If you don't give them what they want, someone else soon will.

At the Wired site, Frank Rose writes a great in-depth article on the ROKR and why it is flopping.

None of this is difficult. The technology to make a cell phone do double duty as an MP3 player is readily available. Motorola and other companies have been selling phones that play music in Europe and Asia for a couple of years now - handsets with lots of memory and serious audio capabilities. And with the iPod, Apple showed how to turn an ordinary MP3 player into a great one. Put it all together and you get - the ROKR? How does a great idea get this botched?

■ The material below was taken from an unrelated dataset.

First-principles data

formula & symmetry & method & calculated E$_g$ (direct) [eV] \\
\hline
monoclinic Cd$_2$ZnSTe$_2$ & Cm & r2SCAN0+SOC & 2.327 \\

The ROKR was conceived in January 2004, shortly after Ed Zander became head of Motorola. As a Silicon Valley venture capitalist and, before that, president of Sun Microsystems, Zander had known Jobs for years. So when Jobs called to congratulate him on his new position, it was only natural to discuss how they might work together.

Each had his reasons. Zander had been hired to jazz up the staid midwestern company, and an association with iPod would provide a much-needed infusion of cool - maybe even more than the upcoming RAZR. For Jobs, a partnership with Motorola was a way of neutralizing a threat to the iPod, which already dominated the US music-player market. Consumers around the world are expected to buy 75 million MP3 players this year, but they'll purchase nearly 10 times that many mobile phones. If music players become standard in handsets, the iPod could be in trouble. Partnering on a music phone gives Apple a way to enter that market yet protect the iPod. So although the two companies were superficially aligned, in fact their ambitions were diametrically opposed: Motorola dreamed of bringing the iPod to the cell phone-buying masses, while Apple sought to protect the iPod from them.

Thus conflicted, they set to work. Motorola already had a hardware prototype - the so-called MTV phone, which had launched two years before in association with the music channel in Europe, Asia, and South America. Engineers at Motorola's handset division in the Chicago suburbs started working with Apple's applications team in Silicon Valley to adapt the iTunes software. They had to deal with situations iTunes hadn't been designed for, like how to handle a text message and what to do when a call comes in while music is playing. They logged a lot of airline miles.

Bottom line, despite all the deals that had to be cut, if a business doesn't listen to their customer it won't have any sales. This is going to be one of the great missed opportunities unless someone starts listening real fast.